My love of British cookbooks is rooted in nostalgia for the foods I read about in classic English children's literature—the hot currant buns Sara Crewe longed for during her stint as a scullery maid, Enid Blyton's "lashings of boiled eggs"—but the nostalgia is tempered with practicality. British cookbooks tend to give weight measurements for ingredients, which is precisely why I go out of my way to purchase the British versions of British cookbooks rather than waiting for the inaccurate cups-and-teaspoons translations for Americans. My success rate with recipes, especially baked goods, is much higher when I can measure ingredients by pounds or grams on an inexpensive digital kitchen scale. Nonetheless, American cookbook publishers are loath to accept that a growing number of American home cooks actually prefer weight measures to volume measures. Fine. This Yank will buy Brit.
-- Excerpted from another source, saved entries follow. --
ML estimates for possibly hypothetical materials

## Rb2Mn(PO4)2 (space group P-3)
ML-HSE06 results
estimated band-gap energy: 3.66 eV

## MgCH2 (space group I-42d)
ML-DD-RSH-CAM results
estimated band-gap energy: 5.55 eV

## SrIn(OH)Se2 (space group R-3m)
ML-HSE06+D3 results
estimated band-gap energy: 1.96 eV

## ZnSiSbP (space group P3m1)
ML-HSE06 results
estimated band-gap energy: 0.51 eV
ML estimates for real and hypothetical materials (not simulated directly):

| Formula | Space group | System | Functional | Remark | Result |
|---|---|---|---|---|---|
| CoSbP | Pbca | - | ML-r2SCAN | - | hole mass 0.46 m_0 |
| Al0.6875Ga0.3125As/Al0.125Ga0.875As0.5625Sb0.4375 on Ge(110) | - | - | ML-HSE06 with spin–orbit coupling | this method failed a lab check | conduction band step from the first layer to the second layer -0.11 eV |
| SrGe | Cmcm | - | ML-r2SCAN | without LO-TO splitting | ω_max(Γ) 192 cm^-1 |
| CuBaF6 | R-3 | - | ML-HSE06 | - | high-frequency dielectric constant 3.31 |
| Ca4AlSi3 | Pmm2 | - | ML-r2SCAN | - | bulk modulus K 51.1 GPa |
| amorphous Mo75Te25 oxide | - | - | ML-r2SCAN+rVV10 | a learned potential made the glass | Young's modulus of elasticity 44.8 GPa |
| P21/c La2SiO5(100) on P63/mmc WSe2(0001) | - | - | ML-r2SCAN+rVV10 with HSE06 band edges | - | valence band step from the substrate to the film -1.20 eV |
| RhSi on ZnO(000-1) | - | - | ML-r2SCAN | - | interfacial energy σ 0.36 J/m² |
| SrCaCr2O8 | I-4m2 | (332) face | ML-r2SCAN | - | E_vac − E_VBM 7.26 eV |
| CaGe0.5Sn0.5O3/LaScO3 interface (substrate: YScO3(001)) | - | - | an ML model of a dielectric-dependent hybrid with spin–orbit coupling | this method failed a lab check | conduction band step from the first layer to the second layer 2.47 eV |
| Ti in Cu at 600 K | - | - | ML-r2SCAN | - | grain-boundary segregation free energy ΔG_seg -0.44 eV |
| Sc3AsSe3 | C2/m | - | ML-r2SCAN | - | high-frequency dielectric constant 10.8 |
| Sr2GeO4 | Ama2 | - | ML-HSE06 | - | predicted Eg 5.39 eV |
| Ta4Nb2C3P3 | C2/c | - | ML-r2SCAN | - | Drude plasma energy ħΩ_p 4.60 eV |
| Cd2AsI | Pmmn | - | ML-r2SCAN+rVV10 | - | ΔHf -0.33 eV/atom |
| TiNiSi-type ScRuSi | - | - | ML-r2SCAN | - | shear modulus μ 60 GPa |
| Y3Zn4Al4 | I-42d | neutral Y vacancy, Y-rich | ML-r2SCAN | - | energy of formation 3.47 eV |
| Ni3MnO4 | Cmc21 | - | ML-r2SCAN+U | - | effective mass of electrons 0.54 m_0 |
| amorphous La–Al–Si–O (14.4 at.% La, 13.7 at.% Al, 9.9 at.% Si and 62 at.% O) | - | - | ML-r2SCAN | a learned potential made the glass | formation energy -3.34 eV/atom |
| BaTi0.5Hf0.5O3/Ca0.5Sr0.5HfO3 interface (substrate: Ba0.5Pb0.5Hf0.5Ti0.5O3(001)) | - | - | an ML model of a dielectric-dependent hybrid with spin–orbit coupling | this method failed a lab check | conduction band step from the first layer to the second layer 1.85 eV |
| Rb6NaYZr2As6 | Ibam | point defect Na_{Y} | ML-DD-RSH-CAM | further charges may be stable | ε(0/-) − Ev 0.58 eV |
| P63/mmc MoTe2(0001) with a F-43m AlAs(110) overlayer | - | - | ML-r2SCAN+rVV10 with HSE06 band edges | - | valence band step from the substrate to the film -0.57 eV |
| C26H34I2N6Ni | P-1 | - | ML-r2SCAN+rVV10 | - | effective mass of electrons 13.3 m_0 |
| NaBO2 | R-3c | - | ML-r2SCAN | - | shear modulus μ 21.3 GPa |
| NdIn3P2Se2 | P-4m2 | (001) face | ML-r2SCAN+rVV10 | 4f levels left out | E_vac − E_VBM 5.30 eV |
| Mn5CrRh2S12 | P4122 | (110) face | ML-RPBE | - | adsorption energy of CH3 calculated with the RPBE functional 0.75 eV |
| Sc3Cr3CuPtO11 | P3m1 | - | ML-r2SCAN+U | - | effective mass of electrons 4.2 m_0 |
| Sr2FeWO6 | P-1 | (01-1) face | ML-r2SCAN+U+rVV10 | - | E_vac − E_VBM 3.87 eV |
| La17H15IO2S | P-1 | - | ML-r2SCAN+rVV10 | - | predicted Eg 0.00 eV |
| Mg2ThS4 | Imma | - | ML-r2SCAN+rVV10 | - | effective mass of electrons 0.72 m_0 |
| amorphous Si–Zn–Sr–O (23.4 at.% Si, 10.3 at.% Zn, 4.6 at.% Sr and 61.7 at.% O) | - | - | ML-r2SCAN with HSE06's shift | a learned potential made the glass; this method failed a lab check | predicted Tauc band gap 4.89 eV |
| Ca2Mn2In5Au14 | P-31m | - | ML-r2SCAN | - | ΔHf -0.35 eV/atom |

British cookbooks also blend the familiar with the exotic. Newer ones aren't all filled with recipes for steak-and-kidney pie and raunchy-sounding spotted dick, although there are plenty of new releases that celebrate these British classics. (I admit, I'm always game for a fresh twist on sticky toffee pudding ... who isn't?) But I like that modern British cooking feels more adventurous than a lot of American cooking. The British eat more lamb and aren't afraid to forage the hedgerows, while most Americans seem to me to prefer lambs in petting zoos and restrict their foraging to the aisles of Whole Foods. I like that they call their zucchinis "courgettes," that seeds are "pips," and that a cake can be baked in a "slow" oven. (Kitchen Arts & Letters in New York City sells a helpful pamphlet called All You Need to Know About the British Kitchen that deciphers cooking terminology for Americans.) On the familiar side of the equation, of course, British celebrity chefs and their cookbooks are as popular here as they are over there. Even my eight-year-old knows it's time to leave the room when he spots Gordon Ramsay's craggy face on BBC America.